Gustav HOLST (1874-1934)
Symphony in F, Op. 8 The Cotswolds (1900) [27:20]
Walt Whitman Overture, Op. 7 (1899) [7:35]
Suite No. 2 for Military Band in F major, Op. 28 No. 2, H106 arr. Jacobs (1909-11, orch. 1945) [12:01]
The Perfect Fool, Op. 39/H 150: Ballet Music (1918-22) [12:05]
Scherzo for Orchestra, H192 (1934) [5:55]
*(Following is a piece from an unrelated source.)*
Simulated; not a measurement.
{"film": "amorphous In–Ga–Zn oxide (In:Ga:Zn = 10:1:1)", "defect": "one F in place of an O", "series": "F atoms in place of O in amorphous In–Ga–Zn oxide (In:Ga:Zn = 10:1:1), from site to site", "method": "Plane-wave PAW DFT in our DFT code, at the one k-point (¼, ¼, ¼) and at the film's own fixed lattice. r²SCAN found the structures, with the middle of a smooth cutoff at 330 eV in the searches and then at 540 eV. HSE06, DD-PBE0 and HISS are single points at those structures, at 510 eV. DD-PBE0 has 1/ε∞ = 0.25 of exact exchange, by the film's calculated ε∞, and HISS is a double range-separated hybrid. An even number of electrons was relaxed without spin, and then tested for a lower magnetic state in r²SCAN, but not in the hybrids. \"HSE06, relaxed\" is no single point, but has each structure converged again in HSE06. At each charge DFT relaxed starting structures about the site. Where a first round of those gave a form of the wanted sort, with an even number of electrons, a learned potential proposed more. The lowest form of that sort was taken, which needn't be the lowest in the cell. Where hops were searched, it then settled, step by step, into any lower minimum that it reaches, with its charge kept, over less than 0.2 eV or before any hop. The film wasn't annealed about it. At +1 it's the ion F⁻ at the chosen O's site, or within 2.5 Å of it. At −1, r²SCAN searched for a form that traps two further electrons on metals, of which one lies within 4.2 Å of that site or of the ion. Its starts had the ion at or beside its site, so its parting into a neutral vacancy and a distant ion wasn't searched. Where there is none, or the level (+1/−1) lies over the conduction edge, it's a shallow donor as far as this search shows, and any such trap is at most metastable. Charge 0 wasn't searched, since all three traps of one electron that we tested gave it to the band in a larger cell. A formation energy has the Fermi level at the same method's conduction edge, counts F from ½F₂ and O from ½O₂ at rest, and has Kumagai and Oba's correction for a charge's images. A level (q/q′) is the Fermi level at which those charges' lowest forms tie. Unless they say otherwise, levels are counted from the same method's conduction edge in the perfect cell, with its atoms at rest, so a positive one is in the band. The valence edge is that cell's highest filled level, and a level under it means that the holes would rather be in the band. Two charges' forms may lie at different places, and what is calculated from both then includes the energy of that move. The edges are from a 2×2×2 mesh through Γ. Electrons that spread over more than a quarter of the atoms are the band's, and give no value. Atoms' charges and spins, lengths and harmonic wavenumbers are r²SCAN's, the last with all but the defect's own atoms held. A free energy adds the ideal gases, those atoms' modes and an O₂'s spin states, less the chosen O's three modes for each O of the film that those atoms include or replace, and no other change in the film's vibrations or edges. To see whether the glass itself had relaxed, each of r²SCAN's forms was undone and relaxed, which can miss a gain. A form one hop away wasn't, and may include one. It's the end of a hop that was recorded, and others may end lower. In, Ga and Zn count as bonded to O, F or N within 2.65, 2.35 and 2.5 Å, and to Cl within 0.35 more. Two anions are bonded within 2.1 Å, or 2.3 with Cl. A metal's count of O leaves out an added O₂. Its bond to O is broken or made if it passes that length by 0.15 Å on both sides. Coordinates are in Å from the middle of the defect's anions, or from the O that has most of a lone hole, as are a form's distances to the chosen site and to other forms. The film's change leaves out any atom that is added or taken out, with its bonds.", "film's_making": "The film is modelled by 7 cubic, periodic and stoichiometric cells of 177 atoms, with no surface and no hydrogen of their own. A learned potential cooled each from a melt, at 30 K/ps from 1,900 to 700 K, at no pressure. Most compositions were cooled more slowly, but those like this one then tend to crystallise. 1 more of this film's cells was dropped for beginning to crystallise. r²SCAN relaxed the cells to zero pressure, though a cube keeps a shear stress of about 1 GPa, and aged them: it put a vacancy (neutral, and +2) or a proton at each O, or a hydride beside each metal atom, relaxed, undid that and relaxed again, and kept any form that was over 0.04 eV lower with no O–O or metal–metal bond. A wider search can still find lower ones. A sputtered or ALD film isn't made so, and its structure may differ.", "known_errors": "At 30 sites of ten such defects in three compositions, r²SCAN's search was repeated with up to twice the starts and other random shakes. Of their 55 forms, 51 kept their energy within 0.05 eV. The other four differed by 0.3 to 0.5 eV (20 to 35% of r²SCAN's mean gap), two each way, so a search can miss a lower form. The two that fell were among the five traps beside F or Cl, so the level (+1/−1) may well be too high, there by 0.15 eV. A neutral vacancy at the site, with the ion at the best place that was found for an added one, is often lower than the form at −1. Built and relaxed at ten sites each, and where it kept its electrons, it was up to 0.15 eV lower for F, but 1.0 to 1.7 at five of Cl's, which would lower the level by 35 to 60% of that gap. In cells four times as large, relaxed again in r²SCAN at the lower cutoff and with no new search, 55 formation energies moved by 0.13 eV, and 39 levels by 0.12 (root mean squares; both about 9% of that gap). Those of charged added O, of two holes and of two trapped electrons moved by up to 0.5. Those figures leave out five more traps of two electrons, which were tried later as they seemed frail. Of all ten, two of the four whose filled level lay within 0.55 eV of r²SCAN's conduction edge gave their electrons to the band there, and none of the six deeper ones did. At the same structures, 16 r²SCAN levels differed in VASP by 0.04 eV, and 47 formation energies by 0.08 (root mean squares; 3 and 6% of that gap). From each method's conduction edge, 27 two-electron levels of added O, and of N, F or Cl in an O's place, lay on average 0.60 eV higher in r²SCAN than in the RPA with G₀W₀'s edge, and 0.42 higher in HSE06 (20 and 14% of G₀W₀'s gap). DD-PBE0's and HISS's differed from the RPA's by 2 and 4% of it (root mean squares).", "lab_check": "No energy or level of this defect in an amorphous film was compared with a measurement, so those and their trends with composition are unchecked. In crystals, the enthalpies of making ZnF₂ and GaF₃ from their metals' oxides and F₂, with O₂ given off, were compared with measured ones, at 298 K and with r²SCAN's harmonic modes. HSE06's were 2.5% off (0.05 eV for each F; a root mean square), within our bar of 0.2 eV, r²SCAN's and DD-PBE0's 3%, and HISS's 6%. In crystalline In₂O₃ and ZnO, r²SCAN's search found no form that traps further electrons. That agrees with measured films of In₂O₃ and (Mg,Zn)O, in which F is a shallow donor, though most of their F gives no carrier. HSE06's gap of amorphous InGaZnO₄ is 21% under measured ones, and DD-PBE0's and HISS's are 8 to 9% over.", "cell": {"atoms": "In60 Ga6 Zn6 O105", "side_Å": 13.35, "film's_density_g/cm³": 6.57}, "site": "cell 5, site 167 (In3Zn), an O that was chosen at random, apart from its cell's others", "that_O_in_the_perfect_film": {"its_metals_(and_how_many_O_each_has)": "Zn at 2.03 Å (4 O), In at 2.13 Å (5 O), In at 2.16 Å (5 O), In at 2.37 Å (5 O)", "Bader_charge_e": -1.27, "electron's_potential_energy_over_the_mean_at_O_eV": -0.37, "atoms_within_3.5_Å_of_it_xyz": "O 0.00 0.00 0.00; Zn 1.71 -0.11 1.08; In -0.01 -1.13 -1.81; In -1.24 1.76 -0.07; In -1.20 -1.53 1.35; O -0.59 -2.63 -0.32; O -2.78 0.72 -1.11; O 1.15 0.71 2.81; O 2.49 -1.90 0.61; O -1.43 2.11 1.94; O 0.51 3.13 -0.59; O -2.92 -0.56 1.34; O 0.37 -2.13 2.58; O 3.15 1.14 0.82; O 1.93 -1.55 -2.43"}, "cell's_gap_eV": {"r²SCAN": 0.99, "HSE06": 2.01, "DD-PBE0": 2.7, "HISS": 2.91, "HSE06, relaxed": 2.12}, "calculated_static_permittivity_in_the_correction": 14.6, "charges": [{"charge": "+1", "starting_structures": "26", "it_is": "a fluoride ion", "its_anions": [{"atom": "F", "its_metals_(and_how_many_O_each_has)": "Zn at 2.07 Å (3 O), In at 2.24 Å (4 O), In at 2.28 Å (4 O)", "Bader_charge_e": -0.8}], "from_the_chosen_site_Å": 0.66, "film's_change": {"furthest_move": "O by 1.01 Å", "move_over_0.5_Å": "1 O and 1 In", "bonds_broken": "2 In–O", "bonds_made": "2 In–O"}, "atoms_within_3.5_Å_xyz": "F 0.00 0.00 0.00; Zn 1.36 -0.45 1.50; In -0.73 -1.18 -1.76; In -1.63 1.59 0.01; O -2.43 0.10 -1.18; O -1.18 -2.64 -0.14; O 2.61 0.92 1.03; O -0.01 2.95 -0.48; O 1.96 -2.16 0.78; O -1.83 1.49 2.02; Zn 1.78 2.56 0.38; O 1.22 -1.77 -2.29; In -1.94 -1.94 1.73; O 0.73 0.43 3.14", "its_own_atoms'_wavenumbers_cm⁻¹": [362, 273, 144], "formation_energy_eV": {"r²SCAN": -1.47, "HSE06": -1.32, "DD-PBE0": -1.02, "HISS": -0.95, "HSE06, relaxed": -1.29}, "of_which_the_images'_correction_in_r²SCAN_eV": 0.09, "to_add_for_a_free_energy_eV": {"against": "1 bar of F₂ and 0.2 bar of O₂", "100 °C": -0.07, "250 °C": -0.1, "400 °C": -0.13}}, {"charge": "−1", "starting_structures": "37, of which 25 shared their charge with a band, or had no bond to hold it", "it_is": "a fluoride ion, with two electrons trapped near it", "its_anions": [{"atom": "F", "its_metals_(and_how_many_O_each_has)": "Zn at 1.99 Å (3 O), In at 2.22 Å (5 O), In at 2.40 Å (4 O)", "Bader_charge_e": -0.82}], "trapped_electrons": {"of_the_highest_filled_level": "In with 3 O has 26% (and gains 0.74 e), In with 4 O has 9% (and gains 0.26 e)", "closest_of_those_metals": "In–In at 2.89 Å, against 3.60 in the perfect film"}, "from_the_chosen_site_Å": 0.85, "film's_change": {"furthest_move": "In by 1.24 Å", "move_over_0.5_Å": "2 In", "bonds_broken": "2 In–O", "bonds_made": "2 In–O"}, "atoms_within_3.5_Å_xyz": "F 0.00 0.00 0.00; Zn 1.90 -0.05 0.60; In -1.29 -1.56 0.89; In -1.17 1.82 -1.04; O -1.38 2.13 1.00; O -0.64 -2.64 -0.75; O 1.38 0.89 2.29; O 0.49 -2.02 1.91; In 0.30 0.19 -2.93; O -2.98 -0.60 0.44; O 2.53 -1.76 -0.18; O 3.14 1.28 -0.01; In 0.29 -0.42 3.41; In 0.22 2.65 2.27", "its_own_atoms'_wavenumbers_cm⁻¹": [344, 284, 187], "trapped_electrons'_Kohn–Sham_level_from_the_conduction_edge_eV": {"r²SCAN": -0.13, "HSE06": -0.62, "DD-PBE0": -1.27, "HISS": -1.08, "HSE06, relaxed": -0.76}, "formation_energy_eV": {"r²SCAN": 0.18, "HSE06": 0.02, "DD-PBE0": -0.27, "HISS": -0.19, "HSE06, relaxed": -0.01}, "of_which_the_images'_correction_in_r²SCAN_eV": 0.07, "to_add_for_a_free_energy_eV": {"against": "1 bar of F₂ and 0.2 bar of O₂", "100 °C": -0.06, "250 °C": -0.09, "400 °C": -0.12}}], "between_the_charges'_forms_in_r²SCAN_Å": {"+1 and −1": 1.2}, "levels_from_the_conduction_edge_eV": {"(+1/−1)": {"r²SCAN": 0.83, "HSE06": 0.67, "DD-PBE0": 0.37, "HISS": 0.38, "HSE06, relaxed": 0.64}}, "stablest_of_these_charges_at_the_conduction_edge,_before_any_hop": {"r²SCAN": "+1", "HSE06": "+1", "DD-PBE0": "+1", "HISS": "+1", "HSE06, relaxed": "+1"}, "those_methods_agree_on_it": true, "formation_energy_of_this_site's_bare_vacancy,_before_any_settling_elsewhere,_by_charge_eV": {"+2": {"r²SCAN": 2.46, "HSE06": 2.41, "DD-PBE0": 3.03, "HISS": 3.33, "HSE06, relaxed": 2.47}, "0": {"r²SCAN": 3.16, "HSE06": 2.93, "DD-PBE0": 2.94, "HISS": 3.34, "HSE06, relaxed": 2.93}}, "energy_of_filling_it_from_½F₂,_with_electrons_at_the_conduction_edge_eV": {"from charge 0 to +1": {"r²SCAN": -4.63, "HSE06": -4.25, "DD-PBE0": -3.96, "HISS": -4.29, "HSE06, relaxed": -4.22}, "from charge +2 to +1": {"r²SCAN": -3.93, "HSE06": -3.73, "DD-PBE0": -4.04, "HISS": -4.28, "HSE06, relaxed": -3.76}}, "notes": ["At charge −1, in r²SCAN, the highest filled level lies over the conduction edge or within 0.3 eV of it, so in a larger cell the band may take its electrons.", "In r²SCAN, HSE06, DD-PBE0, HISS and relaxed HSE06 it's a shallow donor here, unless the ion can leave its site behind, and this form at −1 is at most metastable."], "note_on_the_runs": "A run of rough relaxations has up to four, with the time of all and the steps of the longest.", "run_times": ["rough r²SCAN relaxations of a search, in our DFT code, 21 runs (177 atoms): 138 to 1,912 s each on 4 vCPUs (AMD EPYC, Intel Xeon).", "relaxations with a learned potential, and not DFT (177 atoms): 9 s on one shared H100.", "r²SCAN relaxation and single point, in our DFT code, 4 runs (177 atoms): 302 to 575 s each on 8 vCPUs (AMD EPYC 9755).", "single points in HSE06, DD-PBE0, HISS, with the search for lower states, in our DFT code, 2 runs (177 atoms): 48 to 53 s each on one H100.", "HSE06 relaxation and single point, in our DFT code, 2 runs (177 atoms): 24 to 25 s each on one H100.", "r²SCAN force constants by finite differences, in our DFT code, 3 runs (177 atoms): 304 to 416 s each on 8 vCPUs (AMD EPYC 9755, Intel Xeon).", "the molecule F₂ in each method, with its modes, in our DFT code (2 atoms): 194 s on 8 vCPUs (AMD EPYC 9755).", "the molecule O₂ in each method, in our DFT code (2 atoms): 82 s on one H200.", "rough r²SCAN relaxations of a search, in our DFT code (177 atoms): 34 s on 8 vCPUs (AMD EPYC).", "r²SCAN relaxation and single point, in our DFT code (177 atoms): 12 s on one H200.", "single points in HSE06, DD-PBE0, HISS, with the search for lower states, in our DFT code (177 atoms): 42 s on one H200.", "HSE06 relaxation and single point, in our DFT code (177 atoms): 22 s on one H200.", "single points in r²SCAN, HSE06, DD-PBE0, HISS, with the search for lower states, in our DFT code (177 atoms): 136 s on one H200.", "single points in HSE06, with the search for lower states, in our DFT code (177 atoms): 42 s on one H200."]}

Munich Symphony Orchestra/Douglas Bostock
rec. no details given but Munich circa 1998
ALTO ALC1170 [65:03]
 
This collection was first issued on the Danish label ClassicO (CLASSCD 284) with whom Boult pupil, Douglas Bostock collaborated over the British Symphonic Collection. As one of the early issues you can read reviews by Richard Adams and Gerald Fenech elsewhere on the site. Ten discs from that series found their way into a Membran box but quite a few stragglers escaped and the Holst was one of them.
 
The selection comprises a majority of early works with one very late one. The Cotswolds symphony is in four movements. The first is sprightly, spliced with Grainger, lightened by Tchaikovskian levity and carrying the outdoor spirit of a walk in the Cotswolds and the exhilaration of the rising hill-crest. The second is a long, sustained Elegy (In Memoriam William Morris). This is even more un-English than the first movement. The mood is more occluded with the dreamy moodiness suggesting Tchaikovsky out of Rimsky into Rachmaninov. The third movement gently saunters along with all the confidence of youth. Brahmsian gestures meld with the open air mood of the Beethoven Pastoral. The finale reminded me of Parry and then of the Tchaikovsky suites and then of Dvorák without the darkness of Othello and of Symphony No. 7. The fairly profound Morris movement seems ill-sorted in this company; a bit like Introit amid the outer ‘thorns’ of the Finzi Violin Concerto.
 
The Walt Whitman overture recalls early Parry and the Dvorak Slavonic Rhapsodies. It lacks the intensity of the Morris movement. The Suite No. 2 (aka A Hampshire Suite) was arranged by Gordon Jacob in the mid-1940s. It’s familiar Holst, unlike the two preceding works. It goes with a catchy swing, a smile and a wink.
 
Similarly well-known are the Perfect Fool ballet movements. Here they are played attentively but with a straight face. Perhaps if the opera itself were better known and recorded then people would get a better sense of the music. This is one of the few versions I know by a non-English orchestra. The music is mature Holst with the usual cracking writing and playing for the trombones. The Scherzo is all that was completed of a planned symphony. The performance seems not as smack bang on the note as the late 1960s Boult on Lyrita but it has all the requisite virile rush and Apollonian dynamism. Bostock rather nicely brings out at 2.55 a haunting calm from which at 3: 30 a solo violin cries out. The piece ends with a sudden upwelling of energy and barking brass.
 
The useful notes are by Jeffrey Davis. Pace the cover, the orchestra is the Munich Symphony; not the Munich Philharmonic. And by the way Alto it's ClassicO not ClassiCo. However, where it matters, this release will appeal to those who want to explore their Holst beyond The Planets. Not everything here is up to that standard – what is? – but all five works will reveal curious or satisfying facets of a great original.
 
Rob Barnett
 
Reveals curious or satisfying facets of a great original.